• **To do**
Copy out exactly the stretch of the listing below that begins at the line containing "MACE-MPA-0 (machine-learned potential) predicts" and ends at the line containing "BEEF-vdW gives Ti3Co2Cu", and copy nothing outside it.

== Segment start ==

{"compound": "Sn₃As₂S₆", "space_group": "P-3", "method": "r2SCAN", "incompressibility [GPa]": 33}
{"compound": "magnesium cadmium zinc oxide (MgCd₃Zn₂O₆)", "space_group": "P3m1", "method": "r2SCAN", "effective mass of electrons [m0]": 0.16}
{"compound": "Mg₃Pd₂AuGa₃ intermetallic", "space_group": "P-62m", "method": "AM05", "formation enthalpy [eV per atom]": -0.5}
{"compound": "lead hafnium oxide (PbHfO₃)", "space_group": "R-3", "method": "PBEsol", "low-frequency dielectric constant": 17, "experimental value": "PbHfO3 (Pbam): static permittivity 120 (powder, dielectric measurement at room temperature)"}
{"compound": "zinc hafnium oxide (Zn₂HfO₄)", "space_group": "Imma", "method": "HISS", "calculated minimum direct band gap [eV]": 5.372, "harmonic average of the effective mass of holes over crystal directions [m0]": 1.326, "Voigt–Reuss–Hill shear modulus [GPa]": 69.20, "E_VRH [GPa]": 182.8, "ν_VRH": 0.321, "vL (polycrystal) [km/s]": 5.881}
{"compound": "Sr2InRh3O8", "space_group": "R3m", "method": "LDA", "calculated Eg [eV]": 1.1}
{"compound": "Ba₄BiSb₃O₁₀", "space_group": "P1", "method": "r2SCAN", "lowest optical phonon frequency at Γ (imaginary shown as negative) [1/cm]": 37.70, "ε∞ (isotropic average)": 4.561, "polarization-averaged long-wavelength refractive index": 2.136}
{"compound": "scandium tungsten nitride (ScWN₃)", "space_group": "Pmc2₁", "method": "r2SCAN", "remark": "without LO-TO splitting", "maximum zone-center phonon frequency (no LO-TO splitting) [1/cm]": 936}
{"compound": "In₂BBi₃", "space_group": "Cm", "method": "PBEsol", "average DOS within approximately ±0.2 eV of the Fermi level [states/eV per atom]": 0.468}
{"compound": "Zr2SSe2Te", "space_group": "Pm", "system": "+0.8% uniaxial strain along [001]", "method": "rVV10", "remark": "without LO-TO splitting", "maximum zone-center phonon frequency (no LO-TO splitting) [1/cm]": 282}
{"compound": "La₂Ge₂Se", "space_group": "R-3m", "system": "+0.75% shear strain between [0001] and [11-20]", "method": "r2SCAN", "lowest optical phonon frequency at Γ (imaginary shown as negative) [1/cm]": 86.69}
{"compound": "gallium aluminum nitride (GaAl₄N₅)", "space_group": "Imm2", "method": "r2SCAN", "remark": "doubtful", "harmonic average of the effective mass of holes over crystal directions [m0]": 0.894}
{"compound": "copper bismuth oxide (CuBiO₂)", "space_group": "C2/m", "method": "r2SCAN", "effective mass of electrons [m0]": 0.38}
{"compound": "KNaMg2Bi2", "space_group": "P4mm", "method": "r2SCANh", "calculated Eg [eV]": 1.1}
{"compound": "Ba2AlTaO6", "space_group": "Fm-3m", "system": "+1.5% uniaxial strain along [001], other dimensions held", "method": "r2SCAN", "average nearest-neighbor distance ⟨dNN⟩ [Å]": 2.155, "shortest Ta nearest-neighbour distance [Å]": 2.017, "d_max from Ta to its first coordination shell [Å]": 2.024}
{"compound": "BeAg₂I₃Br", "space_group": "Cm", "method": "PBEsol", "formation enthalpy [eV per atom]": -0.6}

First-principles data

* KLaHfTiO6 (space group F-43m), at 9 GPa: r2SCAN+rVV10 (remark: doubtful) effective mass of electrons 0.63 m_e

Calculated properties

With DFT-LDA, we obtain for the (010) surface of IrSnTe4 [C2/m] (8.2 Å film) a calculated bandgap energy of 0.00 eV.
Calculations on In2Ga6As7Sb [Cm] with r2SCANh yield a calculated bandgap energy of 0.86 eV.
With hybrid DFT (HSE06), we obtain for Pt4Ru4Mo4W3Ta [Immm] a calculated bandgap energy of 0.00 eV.
Calculations on In2TeSe [P-3m1] with evGW0@r2SCAN yield a calculated bandgap energy of 1.16 eV.
Calculations on the (010) surface of Y2NiGe6 [Amm2] (7.9 Å film) with DFT-LDA yield a calculated bandgap energy of 0.00 eV.
Calculations on the (010) surface of MgZn4O5 [Immm] (4.3 Å film) with DFT (r2SCAN) yield a calculated bandgap energy of 1.71 eV. In experiments on Mg0.2Zn0.8O (wurtzite, P63mc), the band gap is 3.58 eV (film, 300 K, UV-Vis transmittance and reflectance).
With DFT (PBEsol), we obtain for the (101) face of Ca4Ba3 [I4/mmm] (9.2 Å slab) a calculated bandgap energy of 0.00 eV.
Calculations on Cu2Ce2Mg [P4/mbm] with LDA (VWN) yield a calculated bandgap energy of 0.00 eV.
Calculations on the (100) face of TiZr2O6 [P4_2/mnm] (9.5 Å slab) with HISS yield a calculated bandgap energy of 5.49 eV.
With r2SCAN+rVV10, we obtain for the (010) face of PbHfCa2O6 [P2_1/c] (11.6 Å slab) a calculated bandgap energy of 2.37 eV.
Calculations on CoFeTe4 [P2/m] with r2SCAN+rVV10 yield a calculated bandgap energy of 0.00 eV.
With HSE12s, we obtain for the (11-20) face of Zn2MgSrGe2 [P-3m1] (10.7 Å slab) a calculated bandgap energy of 0.00 eV.
With hybrid DFT (HSE06), we obtain for the (010) face of NbTaP2 [Pc] (4.7 Å slab) a calculated bandgap energy of 0.00 eV.
With hybrid DFT (HSE06), we obtain for Ag4Cu4Rh [I4/mmm] a calculated bandgap energy of 0.00 eV.
Calculations on the (110) face of CuCaAs [I4_1md] (7.2 Å slab) with DFT-LDA yield a calculated bandgap energy of 0.35 eV.
Calculations on the (11-20) face of calcium zirconium oxide [R3c] (5.6 Å slab) with hybrid DFT (HSE06) yield a calculated bandgap energy of 4.89 eV.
Simulation summary

r²SCAN+D3(BJ) predicts that Ti2Ag [I4/mmm] (-1.5% axial strain in the [001] direction) has a cell volume per atom of 16.7 Å³/atom.
DFT-r2SCAN predicts that TaAg [Pm-3m] has a cell volume per atom of 17.6 Å³/atom.
DFT-PBEsol gives ZrRhAl5 [P4/mmm] (-2.4% biaxial strain in the (100) plane) a cell volume per atom of 16.2 Å³/atom.
GFN1-xTB (tight binding) predicts that Ga4AlP2As3 [Imm2] (+2.4% isotropic strain within the (010) plane) has a cell volume per atom of 23.8 Å³/atom.
DFT-r2SCAN predicts that Ti3Pt3Ge2Si [Imm2] (-1.6% isotropic strain within the (001) plane) has a cell volume per atom of 17.1 Å³/atom.
r²SCAN+rVV10 gives YMnC [P42/mmc] (remark: not the ground state) a cell volume per atom of 16.4 Å³/atom.
MACE-MPA-0 (machine-learned potential) predicts that VMoSiGe3 [Cm] has a cell volume per atom of 14.7 Å³/atom.
r²SCAN+D3(BJ) gives ZrS2 [P-6m2] a cell volume per atom of 23.2 Å³/atom.
rev-vdW-DF2 gives Ge2MnTe4 [R-3m] a cell volume per atom of 27.0 Å³/atom.
HSE03 predicts that Au8In3Sn [R3m] has a cell volume per atom of 20.6 Å³/atom.
DFT-r2SCAN gives Pd4Ag5 [C2/m] a cell volume per atom of 16.2 Å³/atom.
DFT-r2SCAN gives Rb4CuAu3O8 [Cm] (at p = 2 GPa) a cell volume per atom of 19.3 Å³/atom.
DFT (LDA) predicts that Si3Ge5 [P-43m] has a cell volume per atom of 21.5 Å³/atom.
BEEF-vdW gives Ti3Co2Cu [P4/mmm] a cell volume per atom of 13.7 Å³/atom.
In experiments on unstrained TiC (Fm-3m), the volume is 10.13 Å³/atom (diffraction). GFN1-xTB (tight binding) predicts that cubic titanium monocarbide (+1% axial strain in the [110] direction) has a cell volume per atom of 9.8 Å³/atom.
Experiment gives GeO2 (P42/mnm) a volume of 9.26 Å³/atom (diffraction). vdW-DF3-opt1 gives pyrite-type germanium oxide a cell volume per atom of 8.6 Å³/atom.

## HfV3C4 [No. 166], neutral Hf-on-vanadium antisite defect (site 2 of 2), calculated in a cell of 32 atoms
r²SCAN+SOC results
density of states within about 0.4 eV of the Fermi level: 0.423 states/eV per atom

## Co2AuSe4 [No. 141], neutral Au vacancy, calculated in a cell of 28 atoms
MS1 results
density of states within about 0.4 eV of the Fermi level: 0.405 states/eV per atom

## PtNi6Zn2 [No. 12], (100)-oriented surface, film thickness 15.1 Å
DFT-HSE06 results
magnetic moment: 0.56 μB/atom

## Ti3Ta4NbC4 [No. 156], neutral Ta self-interstitial, calculated in a cell of 48 atoms
DFT-PBEsol results
density of states within about 0.4 eV of the Fermi level: 0.592 states/eV per atom

## Zn3SSeTe [No. 44], (100)-oriented surface, film thickness 8.1 Å
rVV10 results
electron affinity: 3.97 eV

## TiNbCo4Al2 [P-4m2]
DFT-PBEsol results
density of states within about 0.4 eV of the Fermi level: 0.834 states/eV per atom

## Mg2Cd2S3Se [No. 8], (010)-oriented surface, film thickness 4.1 Å
sX-LDA results
ionization potential: 6.96 eV

## Sc2ZrGa2 [No. 127], substitutional Sn on the Ga site, 1/12 substitution
DFT-HSE06 results
density of states within about 0.4 eV of the Fermi level: 0.861 states/eV per atom

## Ca3LaSn12 [No. 123]
r²SCAN+rVV10 results
density of states within about 0.4 eV of the Fermi level: 0.425 states/eV per atom

## ScHf2Zn9 [C2/m], (100) surface, 4.2 Å film
DFT (LDA) results
density of states within about 0.2 eV of the Fermi level: 0.979 states/eV per atom

## ZrTi2Ni4Ge4 [Imm2]
MACE-MPA-0 (machine-learned potential) results
shear modulus (Hill average): 76.02 GPa
Young's modulus (Hill average): 195.8 GPa
highest zone-centre vibration of the computed cell: 291.5 cm⁻¹
energy of mixing from Zr3Ni4Ge4 and Ti3Ni4Ge4 in the Immm structure: 11.42 meV/atom
Poisson's ratio (Hill average): 0.288
longitudinal speed of sound in a polycrystal: 5.857 km/s

## V2Co5Ni [No. 139]
DFT-r2SCAN results
remark: doubtful
density of states within about 0.4 eV of the Fermi level: 0.618 states/eV per atom
spin polarisation near the Fermi level: -77.43 %
largest spin moment on one atom: 1.116 μB
energy of mixing from VCo3 and VNi3 in the Pm-3m structure: -53.06 meV/atom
DFT results

Within DD-RSH-CAM, NaAgF2 in P21/m (+1% uniaxial strain along [100]) is found to have a calculated VBM–CBM gap of 5.58 eV. Within LDA (VWN), K2Li2SSe in P4mm is found to have a calculated VBM–CBM gap of 2.57 eV. Ca2SrBr6 in P-62m was studied in r2SCAN+SOC, where its calculated VBM–CBM gap equals 4.33 eV. ZrCuAg2 in I-4m2 (on the lattice of ZrAuAg2) was studied in HSE12s, where its calculated VBM–CBM gap equals 0.00 eV.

Simulation summary

Q: What does DFT-r2SCAN give for monoclinic Ti8Si5Ge3 (P2/m) ((001) in-plane biaxial strain of +3%)?
A: The D(E) averaged from about 0.4 eV below to about 0.4 eV above E_F is 0.527 states/eV per atom.

Task: estimate the PBE+D3(BJ) result for trigonal Mo2S3Te (P3m1) ([0001] axis strained uniaxially by +1.5%).
Answer: cell length a 3.230 Å, unit cell dimension c 25.25 Å, ρ 6.051 g/cc, average distance from each atom to its closest neighbor 2.459 Å, minimum first-shell distance around Mo 2.396 Å and longest Mo–X distance (X = first-shell neighbor) 2.706 Å

Q: What does DFT-PBE give for GaInAsSb (Pmm2)?
A: The cell length a is 4.359 Å, the b lattice parameter is 4.391 Å, the unit cell dimension c is 6.214 Å, the ρ is 5.322 g/cc, the average distance from each atom to its closest neighbor is 2.625 Å and the minimum first-shell distance around Ga is 2.571 Å.

Q: What does PET-MAD-S 1.6 (machine-learned potential) give for tetragonal PbHgSTe (P4/mmm)?
A: The ΔE_f is -0.3 eV/atom.

Q: What does DFT-r2SCAN give for tetragonal Ba8Sb4OH2 (I4/mmm)?
A: The V/N is 34 Å³ per atom.

Q: What does SevenNet-l3i5 (machine-learned potential) give for trigonal SnSi5Ge6 (P3m1) ((0001) in-plane biaxial strain of +3%)?
A: The V/N is 24 Å³ per atom.

Task: estimate the PBE+D3(BJ) result for monoclinic SnWS4 (Cm).
Answer: D(E) averaged from about 0.2 eV below to about 0.2 eV above E_F 0.321 states/eV per atom

Q: What does DFT-PBEsol give for a two-dimensional structure of lithium tetrabromoaluminate (LiAlBr4) (lattice fixed to that of LiAlCl4)?
A: The conduction band minimum below the vacuum level is 3.5 eV.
Calculated properties

MgCdZn2O4 (P3m1), neutral Mg vacancy, 32-atom cell | revPBE (remark: doubtful: the moment doesn't fit the electron count, so bands are partly filled on this k-mesh) | net spin moment of the cell 1.823 μB | largest spin moment on one atom 0.356 μB
ZrCuSi2 (100) (P4/nmm, #129), 5.5 Å film | GGA-PBEsol | density of states within about 0.2 eV of the Fermi level 0.562 states/eV per atom
Pb4S2SeTe (R3m, #160) | PET-OMAD-S (machine-learned potential) | bulk modulus 49 GPa
AgFeAs (P4/nmm, #129) | GGA-PBEsol (remark: doubtful: it includes the strain energy of another functional's geometry) | energy of formation -0.03 eV/atom
GaAlP2 (P3m1, #156) | SCAN (remark: doubtful: it includes the strain energy of another functional's geometry) | energy of formation -0.59 eV/atom
TiGeSi (001) (C2/c, #15), 6.5 Å film | GGA-PBEsol | density of states within about 0.2 eV of the Fermi level 0.971 states/eV per atom
ReSTe (R3m), sheet, 2 layers | r2SCAN+rVV10+SOC | cleavage energy 0.45 J/m2
palladium ditelluride (001) (Pa-3, #205), 13.5 Å film | GGA-PBEsol (remark: doubtful: it includes the strain energy of another functional's geometry) | surface energy 0.46 J/m2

PBE+D3(BJ) run on tetragonal Bi1 La4 Sb1 (I4mm) finished: DOS near EF (about ±0.4 eV) = 1.105 states/eV per atom
DFT-PBEsol run on orthorhombic In1 Pt1 Sn1(010) slab (Pmmn), 9.1 Å film finished: average nearest-neighbor distance = 2.715 Å, distance between the top and bottom atomic planes of the slab = 7.226 Å, minimum atomic pair distance r_min = 2.634 Å
PBE+D3 run on ordered In0.5Ga0.5Se, neutral vacant Se site (Vac(Se)) (next to 3 In) in a sheet, under +2% of biaxial strain in its plane, 36-atom cell, from the pure elements (remark: doubtful: it includes the strain energy of another functional's geometry) finished: formation enthalpy = 1.90 eV
r²SCAN+rVV10 run on orthorhombic C (Fmmm), atomically thin sheet, 1 layer finished: energy of cleavage = 0.36 J m⁻²
DFT-PBE run on monoclinic ordered Mg0.4Cd0.6Se0.2Te0.8 (Cm) finished: directional harmonic mean hole mass ⟨1/mh*⟩⁻¹ = 0.505 m_e
rVV10 run on W4Se5Te3 (Cm), Nb substituting for W (site 1 of 4), 1 in 8 finished: unit-cell edge length a = 27.70 Å, unit-cell edge length b = 3.467 Å, lattice parameter c = 6.000 Å, mean dopant–neighbour distance over the 6 closest atoms = 2.626 Å, relative variation of the volume per atom = 0.592 %
rev-vdW-DF2 run on Pt2S2SeTe (P3m1), neutral Se-on-Te antisite, 24-atom cell finished: DOS near EF (about ±0.4 eV) = 0.248 states/eV per atom
DFT (r2SCAN) run on rhombohedral Ge1 Sb2 Se4(11-20) slab (R-3m), 9.6 Å film (remark: doubtful: the cell's symmetry or starting geometry may have kept it from a lower structure) finished: WF = 4.97 eV
DFT-PBEsol run on trigonal Co3 Ir1 Ru2(10-10) slab (P-3m1), 6.8 Å film finished: DOS near EF (about ±0.2 eV) = 1.390 states/eV per atom, electron spin polarization in an energy window around EF = -31.40 %, highest spin moment of any atom = 1.768 Bohr magnetons
rSCAN run on orthorhombic ordered Sn0.5Si0.5O2 (Cmmm), neutral Sn on the Si site (Sn(Si)), under +0.8% of biaxial strain in the (001) plane ({001} on the underlying tetragonal axes), 24-atom cell, from the pure elements (remark: doubtful: it includes the strain energy of another functional's geometry) finished: formation enthalpy = 2.72 eV
HSE06@PBE run on low quartz (SiO2), (0001)-oriented surface, 7.4 Å film finished: computed minimum direct energy gap = 5.359 eV [experiment: bulk SiO2 (P42/mnm): optical gap = 8.75 eV (single crystal, 290 K, optical absorption threshold)]
PET-OMAD-S (machine-learned potential) run on rhombohedral C1 Ge4 Si3 (R3m), Sn dopant on a Si site (Sn(Si)) (site 1 of 3), 1 in 12 finished: substitution energy = -0.76 eV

== Segment end ==

• **Answer to this problem**
MACE-MPA-0 (machine-learned potential) predicts that VMoSiGe3 [Cm] has a cell volume per atom of 14.7 Å³/atom.
r²SCAN+D3(BJ) gives ZrS2 [P-6m2] a cell volume per atom of 23.2 Å³/atom.
rev-vdW-DF2 gives Ge2MnTe4 [R-3m] a cell volume per atom of 27.0 Å³/atom.
HSE03 predicts that Au8In3Sn [R3m] has a cell volume per atom of 20.6 Å³/atom.
DFT-r2SCAN gives Pd4Ag5 [C2/m] a cell volume per atom of 16.2 Å³/atom.
DFT-r2SCAN gives Rb4CuAu3O8 [Cm] (at p = 2 GPa) a cell volume per atom of 19.3 Å³/atom.
DFT (LDA) predicts that Si3Ge5 [P-43m] has a cell volume per atom of 21.5 Å³/atom.
BEEF-vdW gives Ti3Co2Cu [P4/mmm] a cell volume per atom of 13.7 Å³/atom.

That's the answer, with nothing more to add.